Monday, September 24, 2007

Blitzkreig Book Reviews: The Children Are Manipulative Little Shits Edition

A quick round up of some cool books I've turned up in the course of the weeding project. I've got two presentations to set up based on the books I've encountered--one for good books for book report and another titled "I Read This When I Was Young!" with selections from all the staff.

Junie B. Jones Loves Handsome Warren by Barbara Park--I don't get the parents who are up in arms about Junie's boisterous nature and poor grammar. It's all good fun, people. Even little kids deserve some escapism in their reading. However, check out the smoothest piece of friendship manipulation since Frances got her tea set back from Thelma as Junie convinces Lucille that mutual crush Warren could not possibly be interested in a clod like her. Miss M. and I both like Junie as we were bouncy, goofy girls when we were young.

Jennifer, Hecate, Macbeth, William McKinley, and Me, Elizabeth by E.L. Koingsburg--Apparently, when you're the new kid in town it's the best time to be all mysterious and find someone to bend to your will. Elizabeth is a good girl who encounters Jennifer, new girl who claims witchcraft powers. She's certainly mysterious and spooky, and she offers to train Elizabeth, thereby setting up a fun series of challenges as she leads the credulous Elizabeth through hell. Elizabeth is slow on the uptake, but when she finally figures shit out and calls Jennifer on her bullshit, it is great. And then makes her be her friend.

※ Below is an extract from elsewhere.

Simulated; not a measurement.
{"formula": "Pd3GaSn", "space_group": "P2_1/m", "property": "relaxed structure and formation energy", "method": {"name": "r²SCAN", "program": "dft", "known_error": "On alloys and other crystals with few anions or none in our tests, it missed measured formation enthalpies by 0.05 eV per atom and volumes by 1.5% on average. Its competing phases and elements may have used any of our builds. Put on one zero, their energies agreed within 0.13 meV per atom in nine of ten, but about one magnetic run in fifty ended in another state."}, "notes": ["The values with spin–orbit coupling rest on a further run, with no atom moved. All the others leave it out.", "The hull is built from a list of measured and predicted phases of these elements, in the same method. Most of those were relaxed by a learned potential and then loosely by DFT, which in a few left the potential's cell as it was.", "In our tests the cohesive energies of 22 transition metals missed by 0.4 eV per atom on average, and a compound carries its elements' errors in proportion.", "The states at the Fermi level are averaged over about 0.1 eV.", "A label such as Pd1 counts that element's sites, in the structure's order.", "The formation energy is relative to fcc Pd (ferromagnetic in r²SCAN, unlike the real metal; the moments lower that metal by about 10 meV per Pd atom), α-Ga and grey Sn.", "Our list of phases has no other structure of this formula, so none was compared.", "r²SCAN puts grey tin, the reference for Sn, about 0.1 eV per atom too far below white tin, the metal (against the real difference in Mehl et al., arXiv:2010.07168). So a metal's formation energy can be about 0.1 eV too high for each Sn atom, as our fit to measured intermetallics also finds, with a wide scatter. That changes its energy above the hull only where elemental Sn is a competing phase."], "caution": "Some of these results are doubtful; see the notes after them.", "structure": {"cell": {"a": 7.221, "b": 3.119, "c": 7.511, "beta": 105.09}, "sites": [["Pd", "2e", 0.1603, 0.25, 0.0978], ["Pd", "2e", 0.1955, 0.25, 0.4902], ["Pd", "2e", 0.6601, 0.25, 0.1408], ["Ga", "2e", 1.0401, 0.25, 0.7488], ["Sn", "2e", 0.5652, 0.25, 0.7033]], "relaxed_in": "r²SCAN", "before_relaxation": {"source": "a calculated one from the Alexandria database", "space_group": "P2_1/m", "cell": {"a": 6.936, "b": 3.44, "c": 7.161, "beta": 97.84}, "sites": [["Pd", "2e", 0.1421, 0.25, 0.091], ["Pd", "2e", 0.2824, 0.25, 0.4845], ["Pd", "2e", 0.7384, 0.25, 0.191], ["Ga", "2e", 0.9876, 0.25, 0.6828], ["Sn", "2e", 0.5669, 0.25, 0.7891]]}}, "values": {"formation_energy_eV_per_atom": -0.508, "energy_above_hull_meV_per_atom": 80, "cohesive_energy_eV_per_atom": 4.19, "band_gap_eV": 0.0, "states_at_fermi_level_per_eV_per_atom": 0.28, "unenhanced_sommerfeld_coefficient_mJ_per_K2_per_mol_of_atoms": 0.67, "density_g_per_cm3": 10.32, "volume_Å3_per_atom": 16.33, "magnetic_order": "none", "formation_energy_with_spin_orbit_eV_per_atom": -0.503, "band_gap_with_spin_orbit_eV": 0.0, "states_at_fermi_level_with_spin_orbit_per_eV_per_atom": 0.29, "dimensions_of_bonding": 3, "is_polar": false, "nearest_neighbours_Å": {"Pd–Ga": 2.48, "Pd–Sn": 2.66}, "neighbours": {"Pd1": "3 Ga (1 at 2.54 and 2 at 2.59 Å), 2 Sn at 2.66 Å and 7 Pd at 2.86 to 3.12 Å", "Pd2": "3 Ga (1 at 2.48 and 2 at 2.64 Å), 3 Sn (1 at 2.73 and 2 at 2.97 Å) and 5 Pd (1 at 2.89, 2 at 3.11 and 2 at 3.12 Å)", "Pd3": "2 Ga at 2.62 Å, 3 Sn (2 at 2.73 and 1 at 3.18 Å) and 8 Pd (2 at 2.92, 2 at 3.11 and 4 at 3.12 Å)", "Ga": "8 Pd at 2.48 to 2.64 Å", "Sn": "8 Pd at 2.66 to 3.18 Å and 4 Sn (2 at 3.12 and 2 at 3.34 Å)"}, "shortest_distances_of_other_pairs_Å": {"Ga–Ga": 3.12, "Ga–Sn": 3.36}, "lowest_mixture_of_other_formulas": [{"formula": "Pd2Ga", "space_group": "Pnma", "share_of_atoms": 0.6, "formation_energy_eV_per_atom": -0.645, "structure_is_from": "the Materials Project"}, {"formula": "PdSn", "space_group": "Pnma", "share_of_atoms": 0.4, "formation_energy_eV_per_atom": -0.503, "structure_is_from": "the Materials Project"}], "energy_above_that_mixture_meV_per_atom": 80}, "notes_on_the_results": {"notes": ["DFT reaches this structure both by itself and after a learned potential has taken the relaxation's first steps. No distortion of lower symmetry was looked for, except any that an order of spins or orbitals brings, so the crystal may be unstable against one.", "The crystal's relaxation moved far from the starting structure.", "No lower state came from starting with parallel spins."]}, "run_times": {"relaxation_and_ground_state": ["The learned potential PET-MAD, first guess at the structure, which DFT may not use (10 atoms): 10 s on 4 vCPUs (AMD EPYC).", "r²SCAN single point, 3 runs (10 atoms): from 8 s (60 k-points, spin-polarised) to 14 s (192 k-points, light settings) on 4 vCPUs, summing to 31 s.", "r²SCAN single point, 3 runs (10 atoms): from 13 s (192 k-points, spin-polarised, light settings) to 25 s (528 k-points) on 16 vCPUs (Intel Xeon), summing to 53 s.", "r²SCAN relaxation, 5 runs (10 atoms): from 10 s (90 k-points, 2 steps) to 41 s (528 k-points, 6 steps) on 16 vCPUs (Intel Xeon), summing to 2.0 min.", "r²SCAN single point with band energies (10 atoms, 294 k-points, bands at 382 k-points): 22 s on 16 vCPUs (Intel Xeon).", "r²SCAN single point with density of states (10 atoms, 120 k-points, 960-point k-mesh for the density of states): 22 s on 16 vCPUs (Intel Xeon).", "r²SCAN+SOC single point with density of states (10 atoms, 120 k-points, 960-point k-mesh for the density of states): 69 s on 16 vCPUs (Intel Xeon).", "Together these used 80 vCPU-minutes."]}}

The Great Brain by John D. Fitzgerald--I loved this series as a kid, and I was laughing out loud rereading this at the Diner on Clifton. I got involved in a huge discussion with an old lady about it. J.D. is the youngest boy in a Catholic family in Mormon dominated Utah. His older brother Tom, aka The Great Brain, is the sort of kid we call pure Irish in my family--always got the angles covered, living a bit outside the rules, looking to make a buck. He's the craftiest kid in town but doesn't do too bad by others as he embarks on his schemes, which range from selling chances to check out the first indoor toilet in town, giving the crippled kid his self-esteem back and the ability to do all his chores, and saving kids lost in a cave. Tom's hero status is always tarnished by his venial nature and his willingness to exploit the easily duped J.D. Ha! I love a bad boy!